Passage Block Start

Even in the event of ruptured relations, the Maghreb nations
pose very little military threat to Spanish territory. The Spanish Air Force
will replace its older U.S.-supplied radars and command and control systems
with a modern SIMCA system (Sistema Integrado de Mando y Control Aereo),
featuring three-dimensional radars, NATO and AWACS interoperability, and
hardened command bunkers at Morón, Torrejón, and Canary Island sites.
The NATO AWACS also serves to fill in radar gaps in the south, especially
against low-fliers. Fighter squadrons are well exercised in the defense of
Spanish airspace, and, with a few deployments from garrison bases-e. g., to the
Balearic and Canary Islands-should be capable of handling a level of intrusion
in excess of the threat.

Seaward defenses against raiding patrol craft, mines, and
submarines remained the primary effort of the Spanish Navy, assisted by P-3C
aircraft of the Air Force and Harpoon-armed EF-18 fighters. The light carrier
Task Group Alpha, centered on the carrier Principe de Asturias, is fully
oriented to classic sea control missions. The Mine Warfare Flotilla was
transferred from its idyllic base at Palma de Mallorca to the naval base at
Cartagena in 1992 mainly so that it could concentrate better on the vital
shipping lanes into Cádiz, where 70% of Spanish sea imports arrive. The eight
(recently reduced to five) Spanish submarines are kept in technically upgraded
condition and exercise frequently in ASW roles. Amphibious potential continued
to grow in Task Group Delta with the replacement of older transport ships with
two Spanish-built amphibious assault ships and the naval infantry of the Tercio
de la Armada, composed of a regimental landing team. The amphibious arm would
prove essential in the event of a forced evacuation from Maghreb ports or a
reinforcement of the Spanish enclave cities. The excellent Spanish Navy combat
divers and the special operations companies of the naval infantry can perform
hostage rescue actions.

The Navy

The Spanish Navy of the twenty-first century also aims at
achieving a technological edge over its possible opponents, and musters over
11,000 enlisted personnel and draws 1,056 million of the 2006 budget. The navy
takes advantage of an excellent relationship with the United States to purchase
advanced systems such as the Aegis combat system, the Tomahawk land attack
missile, and the SH-60 helicopter, but also has led the other services in
establishing a solid national industrial base now producing and exporting
advanced ships such as the F-100 air defense frigate and the S-80 submarine
(Nansen and Scorpene class ships being built for Norway and Chile,
respectively).

Passage Block End

Work request:
Using the passage on Spanish defenses above, name the naval base to which the Mine Warfare Flotilla was transferred in 1992.

Record set Block Start

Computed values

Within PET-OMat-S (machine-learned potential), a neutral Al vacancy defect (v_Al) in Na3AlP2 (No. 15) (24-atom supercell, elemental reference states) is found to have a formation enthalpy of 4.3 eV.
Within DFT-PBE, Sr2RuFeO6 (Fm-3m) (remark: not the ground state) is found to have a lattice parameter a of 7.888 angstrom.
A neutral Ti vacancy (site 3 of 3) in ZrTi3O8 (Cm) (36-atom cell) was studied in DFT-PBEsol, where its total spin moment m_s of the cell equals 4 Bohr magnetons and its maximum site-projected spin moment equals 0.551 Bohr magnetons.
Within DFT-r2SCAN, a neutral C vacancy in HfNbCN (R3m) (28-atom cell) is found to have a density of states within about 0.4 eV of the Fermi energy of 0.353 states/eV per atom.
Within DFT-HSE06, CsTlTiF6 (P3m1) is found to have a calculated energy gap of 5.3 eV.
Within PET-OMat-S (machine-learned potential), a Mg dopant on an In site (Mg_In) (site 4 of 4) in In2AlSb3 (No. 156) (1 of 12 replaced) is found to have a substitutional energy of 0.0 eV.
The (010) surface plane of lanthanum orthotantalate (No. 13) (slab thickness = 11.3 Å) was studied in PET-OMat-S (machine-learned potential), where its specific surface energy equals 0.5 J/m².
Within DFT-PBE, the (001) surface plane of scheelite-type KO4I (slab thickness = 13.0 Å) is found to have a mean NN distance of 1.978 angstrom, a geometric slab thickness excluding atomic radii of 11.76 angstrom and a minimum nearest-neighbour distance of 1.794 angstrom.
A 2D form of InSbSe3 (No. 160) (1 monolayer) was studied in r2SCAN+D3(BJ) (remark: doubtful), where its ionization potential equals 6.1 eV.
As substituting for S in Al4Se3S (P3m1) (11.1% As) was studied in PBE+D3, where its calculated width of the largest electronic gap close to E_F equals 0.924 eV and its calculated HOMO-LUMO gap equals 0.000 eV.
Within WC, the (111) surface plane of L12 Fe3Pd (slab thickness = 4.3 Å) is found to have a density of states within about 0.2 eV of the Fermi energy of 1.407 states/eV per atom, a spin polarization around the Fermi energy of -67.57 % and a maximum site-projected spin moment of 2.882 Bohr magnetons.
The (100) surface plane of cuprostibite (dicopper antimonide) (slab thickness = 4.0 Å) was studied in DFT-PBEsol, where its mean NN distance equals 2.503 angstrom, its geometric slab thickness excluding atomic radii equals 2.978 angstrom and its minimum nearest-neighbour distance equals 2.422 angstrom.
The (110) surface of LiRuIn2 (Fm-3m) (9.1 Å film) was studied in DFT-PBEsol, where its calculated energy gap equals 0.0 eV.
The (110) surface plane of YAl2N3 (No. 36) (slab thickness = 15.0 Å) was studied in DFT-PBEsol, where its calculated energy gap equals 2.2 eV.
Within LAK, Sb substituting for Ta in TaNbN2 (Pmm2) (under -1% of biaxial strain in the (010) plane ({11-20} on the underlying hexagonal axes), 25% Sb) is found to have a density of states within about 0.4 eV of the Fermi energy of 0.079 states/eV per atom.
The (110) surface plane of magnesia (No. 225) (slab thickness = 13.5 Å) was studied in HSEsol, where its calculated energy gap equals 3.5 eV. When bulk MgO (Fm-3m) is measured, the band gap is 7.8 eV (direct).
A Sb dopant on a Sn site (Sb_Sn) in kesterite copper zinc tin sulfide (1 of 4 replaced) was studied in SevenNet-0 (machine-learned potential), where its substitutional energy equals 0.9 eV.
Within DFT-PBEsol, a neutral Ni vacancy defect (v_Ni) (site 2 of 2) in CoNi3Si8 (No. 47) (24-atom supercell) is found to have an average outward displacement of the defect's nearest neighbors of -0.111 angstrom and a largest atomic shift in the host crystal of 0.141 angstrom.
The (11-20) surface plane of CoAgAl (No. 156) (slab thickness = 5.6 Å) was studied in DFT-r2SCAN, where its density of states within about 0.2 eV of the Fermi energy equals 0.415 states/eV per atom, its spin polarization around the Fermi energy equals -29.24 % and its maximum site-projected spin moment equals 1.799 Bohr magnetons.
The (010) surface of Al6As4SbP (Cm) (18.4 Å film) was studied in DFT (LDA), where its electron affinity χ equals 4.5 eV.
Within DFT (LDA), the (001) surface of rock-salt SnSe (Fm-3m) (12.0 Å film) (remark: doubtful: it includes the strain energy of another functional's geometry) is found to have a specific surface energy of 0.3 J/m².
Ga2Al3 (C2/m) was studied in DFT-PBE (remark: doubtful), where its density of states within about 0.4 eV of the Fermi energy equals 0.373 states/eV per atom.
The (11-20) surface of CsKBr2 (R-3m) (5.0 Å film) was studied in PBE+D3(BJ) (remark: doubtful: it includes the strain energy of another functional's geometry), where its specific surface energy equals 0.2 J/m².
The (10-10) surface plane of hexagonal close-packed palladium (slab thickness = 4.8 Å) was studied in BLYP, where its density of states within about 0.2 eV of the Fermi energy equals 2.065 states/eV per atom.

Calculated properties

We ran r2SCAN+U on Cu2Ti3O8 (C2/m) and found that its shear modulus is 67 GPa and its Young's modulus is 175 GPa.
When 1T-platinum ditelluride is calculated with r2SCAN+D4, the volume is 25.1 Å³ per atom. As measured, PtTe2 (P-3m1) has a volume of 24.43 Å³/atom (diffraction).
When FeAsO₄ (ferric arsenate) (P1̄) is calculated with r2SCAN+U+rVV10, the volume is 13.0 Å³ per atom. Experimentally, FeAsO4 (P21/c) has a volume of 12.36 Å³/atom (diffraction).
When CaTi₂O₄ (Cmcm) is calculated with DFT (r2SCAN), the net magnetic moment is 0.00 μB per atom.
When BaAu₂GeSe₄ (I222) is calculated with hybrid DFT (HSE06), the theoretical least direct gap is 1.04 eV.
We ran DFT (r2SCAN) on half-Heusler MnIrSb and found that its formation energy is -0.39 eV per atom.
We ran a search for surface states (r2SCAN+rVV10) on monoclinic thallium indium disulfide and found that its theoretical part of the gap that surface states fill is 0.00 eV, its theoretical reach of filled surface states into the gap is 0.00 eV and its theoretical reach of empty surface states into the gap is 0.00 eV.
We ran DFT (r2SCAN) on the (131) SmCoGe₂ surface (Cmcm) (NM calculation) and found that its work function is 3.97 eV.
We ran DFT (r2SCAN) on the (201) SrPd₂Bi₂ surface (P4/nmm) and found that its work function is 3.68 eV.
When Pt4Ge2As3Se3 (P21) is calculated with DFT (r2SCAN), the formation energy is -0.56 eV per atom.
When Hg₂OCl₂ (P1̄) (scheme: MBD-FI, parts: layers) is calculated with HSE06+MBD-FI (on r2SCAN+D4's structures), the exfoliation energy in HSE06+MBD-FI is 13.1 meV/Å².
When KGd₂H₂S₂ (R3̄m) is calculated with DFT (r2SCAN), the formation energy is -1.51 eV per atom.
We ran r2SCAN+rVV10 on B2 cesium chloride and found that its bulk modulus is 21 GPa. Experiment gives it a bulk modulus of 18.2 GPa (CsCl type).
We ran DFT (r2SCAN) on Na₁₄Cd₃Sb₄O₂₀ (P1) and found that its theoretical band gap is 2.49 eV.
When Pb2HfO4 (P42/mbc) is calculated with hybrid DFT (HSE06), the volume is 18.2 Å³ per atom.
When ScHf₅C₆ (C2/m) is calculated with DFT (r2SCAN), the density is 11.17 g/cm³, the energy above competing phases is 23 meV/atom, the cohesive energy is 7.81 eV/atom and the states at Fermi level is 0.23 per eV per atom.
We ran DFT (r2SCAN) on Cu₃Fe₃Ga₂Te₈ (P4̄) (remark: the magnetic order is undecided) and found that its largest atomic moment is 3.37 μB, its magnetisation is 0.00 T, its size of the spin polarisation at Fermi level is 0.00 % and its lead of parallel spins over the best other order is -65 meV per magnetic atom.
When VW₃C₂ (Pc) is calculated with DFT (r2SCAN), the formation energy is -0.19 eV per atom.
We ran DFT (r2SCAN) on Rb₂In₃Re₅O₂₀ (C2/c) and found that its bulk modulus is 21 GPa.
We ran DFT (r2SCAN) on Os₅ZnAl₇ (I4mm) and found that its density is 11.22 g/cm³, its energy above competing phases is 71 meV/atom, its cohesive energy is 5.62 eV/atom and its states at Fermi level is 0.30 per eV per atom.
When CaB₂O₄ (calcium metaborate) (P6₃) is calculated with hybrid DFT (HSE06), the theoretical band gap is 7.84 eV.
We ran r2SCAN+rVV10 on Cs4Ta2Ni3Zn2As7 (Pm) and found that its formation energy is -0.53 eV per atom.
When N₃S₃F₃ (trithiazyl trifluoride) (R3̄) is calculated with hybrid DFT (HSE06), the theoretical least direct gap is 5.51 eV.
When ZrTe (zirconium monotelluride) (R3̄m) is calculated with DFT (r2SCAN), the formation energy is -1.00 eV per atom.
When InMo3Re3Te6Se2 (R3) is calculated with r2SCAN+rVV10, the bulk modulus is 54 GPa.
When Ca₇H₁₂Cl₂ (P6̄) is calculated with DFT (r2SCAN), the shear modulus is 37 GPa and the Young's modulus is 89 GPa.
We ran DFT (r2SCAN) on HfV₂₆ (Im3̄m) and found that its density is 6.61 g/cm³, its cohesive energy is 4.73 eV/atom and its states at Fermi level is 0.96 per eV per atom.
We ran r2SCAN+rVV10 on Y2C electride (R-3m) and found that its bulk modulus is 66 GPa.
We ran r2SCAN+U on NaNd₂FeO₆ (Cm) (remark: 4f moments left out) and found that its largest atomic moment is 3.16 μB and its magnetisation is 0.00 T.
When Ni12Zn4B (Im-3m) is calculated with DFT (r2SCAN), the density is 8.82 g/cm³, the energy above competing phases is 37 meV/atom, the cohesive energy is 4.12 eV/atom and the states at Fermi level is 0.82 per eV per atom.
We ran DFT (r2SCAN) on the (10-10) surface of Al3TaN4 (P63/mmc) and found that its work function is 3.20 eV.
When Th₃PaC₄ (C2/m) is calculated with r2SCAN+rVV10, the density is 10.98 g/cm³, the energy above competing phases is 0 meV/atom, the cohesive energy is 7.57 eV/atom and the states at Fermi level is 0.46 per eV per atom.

Record set Block End
Record set Block Start

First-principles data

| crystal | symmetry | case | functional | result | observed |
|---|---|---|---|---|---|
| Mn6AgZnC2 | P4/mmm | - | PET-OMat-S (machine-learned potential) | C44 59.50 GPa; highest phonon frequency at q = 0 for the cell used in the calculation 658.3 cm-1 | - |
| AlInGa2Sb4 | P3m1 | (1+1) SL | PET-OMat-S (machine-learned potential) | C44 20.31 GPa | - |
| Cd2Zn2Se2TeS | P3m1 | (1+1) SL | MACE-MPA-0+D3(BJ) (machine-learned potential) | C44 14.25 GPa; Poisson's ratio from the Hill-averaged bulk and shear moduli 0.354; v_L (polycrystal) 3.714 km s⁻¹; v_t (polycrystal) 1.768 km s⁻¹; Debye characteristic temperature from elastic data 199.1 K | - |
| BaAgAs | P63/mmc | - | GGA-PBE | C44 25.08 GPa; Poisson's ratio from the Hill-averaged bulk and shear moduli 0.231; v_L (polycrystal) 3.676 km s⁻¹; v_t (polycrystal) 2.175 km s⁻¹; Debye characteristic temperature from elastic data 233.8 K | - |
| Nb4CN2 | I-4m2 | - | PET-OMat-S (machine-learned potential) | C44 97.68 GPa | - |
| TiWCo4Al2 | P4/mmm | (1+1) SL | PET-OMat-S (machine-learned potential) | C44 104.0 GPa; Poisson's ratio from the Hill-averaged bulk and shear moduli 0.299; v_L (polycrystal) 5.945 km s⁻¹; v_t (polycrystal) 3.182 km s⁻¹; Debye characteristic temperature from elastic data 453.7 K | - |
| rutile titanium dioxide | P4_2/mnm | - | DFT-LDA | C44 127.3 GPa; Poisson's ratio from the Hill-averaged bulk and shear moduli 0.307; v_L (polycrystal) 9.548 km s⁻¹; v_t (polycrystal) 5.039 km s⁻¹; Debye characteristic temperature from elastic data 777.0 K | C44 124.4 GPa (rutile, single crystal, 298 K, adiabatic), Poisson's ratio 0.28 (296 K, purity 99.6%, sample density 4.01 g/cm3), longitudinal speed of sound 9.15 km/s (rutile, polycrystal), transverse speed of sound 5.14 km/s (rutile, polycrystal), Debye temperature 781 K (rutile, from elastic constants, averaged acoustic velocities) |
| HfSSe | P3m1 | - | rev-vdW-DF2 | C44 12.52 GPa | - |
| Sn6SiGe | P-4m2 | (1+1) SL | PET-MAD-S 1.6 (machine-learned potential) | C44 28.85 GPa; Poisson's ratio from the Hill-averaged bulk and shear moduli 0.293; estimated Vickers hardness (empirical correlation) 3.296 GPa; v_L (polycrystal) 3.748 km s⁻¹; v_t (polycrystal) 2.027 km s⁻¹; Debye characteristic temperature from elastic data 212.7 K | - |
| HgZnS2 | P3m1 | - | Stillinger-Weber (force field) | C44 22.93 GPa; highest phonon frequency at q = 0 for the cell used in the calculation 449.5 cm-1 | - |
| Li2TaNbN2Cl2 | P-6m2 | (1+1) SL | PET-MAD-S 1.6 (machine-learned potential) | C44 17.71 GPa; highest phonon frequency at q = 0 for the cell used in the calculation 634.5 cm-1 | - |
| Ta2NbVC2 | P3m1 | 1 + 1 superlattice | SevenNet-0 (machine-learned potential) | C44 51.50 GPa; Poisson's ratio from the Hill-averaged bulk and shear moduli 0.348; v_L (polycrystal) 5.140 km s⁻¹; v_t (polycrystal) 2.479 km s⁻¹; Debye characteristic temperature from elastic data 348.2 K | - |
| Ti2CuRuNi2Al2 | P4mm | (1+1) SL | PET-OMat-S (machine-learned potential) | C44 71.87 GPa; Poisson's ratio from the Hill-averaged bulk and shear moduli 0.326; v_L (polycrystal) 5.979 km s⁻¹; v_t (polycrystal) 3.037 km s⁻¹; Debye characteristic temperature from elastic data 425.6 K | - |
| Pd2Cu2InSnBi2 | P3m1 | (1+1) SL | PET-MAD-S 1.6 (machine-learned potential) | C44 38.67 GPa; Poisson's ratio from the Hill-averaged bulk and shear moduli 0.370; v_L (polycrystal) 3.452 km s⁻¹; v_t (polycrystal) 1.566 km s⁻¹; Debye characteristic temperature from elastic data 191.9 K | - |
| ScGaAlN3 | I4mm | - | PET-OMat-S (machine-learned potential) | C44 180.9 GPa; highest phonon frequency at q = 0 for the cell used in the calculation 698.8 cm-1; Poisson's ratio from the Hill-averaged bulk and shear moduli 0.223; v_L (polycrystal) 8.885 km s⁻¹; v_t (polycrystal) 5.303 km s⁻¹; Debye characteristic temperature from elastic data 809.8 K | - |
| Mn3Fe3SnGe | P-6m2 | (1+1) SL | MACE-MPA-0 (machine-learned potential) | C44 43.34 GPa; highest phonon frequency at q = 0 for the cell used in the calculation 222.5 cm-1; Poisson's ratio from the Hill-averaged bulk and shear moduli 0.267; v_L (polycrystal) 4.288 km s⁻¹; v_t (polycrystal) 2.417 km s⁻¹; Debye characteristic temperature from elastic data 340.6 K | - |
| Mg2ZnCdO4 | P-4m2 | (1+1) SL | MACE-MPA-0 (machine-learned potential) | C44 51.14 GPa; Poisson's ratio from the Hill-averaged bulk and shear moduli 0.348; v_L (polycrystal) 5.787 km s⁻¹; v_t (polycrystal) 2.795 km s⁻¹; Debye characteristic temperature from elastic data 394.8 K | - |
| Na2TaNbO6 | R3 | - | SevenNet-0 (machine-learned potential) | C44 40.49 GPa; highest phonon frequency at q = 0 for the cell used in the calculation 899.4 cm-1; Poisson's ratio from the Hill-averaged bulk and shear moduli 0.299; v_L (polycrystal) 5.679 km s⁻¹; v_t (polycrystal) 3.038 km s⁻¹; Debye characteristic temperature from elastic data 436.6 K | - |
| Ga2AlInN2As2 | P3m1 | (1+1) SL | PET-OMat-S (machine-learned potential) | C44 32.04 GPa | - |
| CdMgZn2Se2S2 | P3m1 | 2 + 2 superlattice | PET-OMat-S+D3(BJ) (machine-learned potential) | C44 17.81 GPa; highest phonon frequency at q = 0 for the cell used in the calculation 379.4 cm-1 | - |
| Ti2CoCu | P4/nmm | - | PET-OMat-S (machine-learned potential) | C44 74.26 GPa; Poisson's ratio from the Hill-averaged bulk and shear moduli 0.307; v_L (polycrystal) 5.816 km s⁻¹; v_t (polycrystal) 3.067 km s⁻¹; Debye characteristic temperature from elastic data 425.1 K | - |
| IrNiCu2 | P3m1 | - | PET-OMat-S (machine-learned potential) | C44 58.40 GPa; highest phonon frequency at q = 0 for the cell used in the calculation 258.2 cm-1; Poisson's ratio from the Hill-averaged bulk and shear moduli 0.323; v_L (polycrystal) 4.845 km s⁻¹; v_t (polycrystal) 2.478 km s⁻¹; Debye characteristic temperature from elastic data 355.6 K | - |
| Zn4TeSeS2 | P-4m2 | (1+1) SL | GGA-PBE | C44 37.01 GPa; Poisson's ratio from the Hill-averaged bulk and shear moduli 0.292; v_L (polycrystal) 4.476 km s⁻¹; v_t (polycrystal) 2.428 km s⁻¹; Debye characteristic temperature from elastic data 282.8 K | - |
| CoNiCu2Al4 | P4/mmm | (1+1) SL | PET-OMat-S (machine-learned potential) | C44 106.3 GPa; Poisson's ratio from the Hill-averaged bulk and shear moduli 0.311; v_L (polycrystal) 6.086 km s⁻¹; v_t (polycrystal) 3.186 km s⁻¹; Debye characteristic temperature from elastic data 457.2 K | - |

Record set Block End

Reply:
The naval base at Cartagena.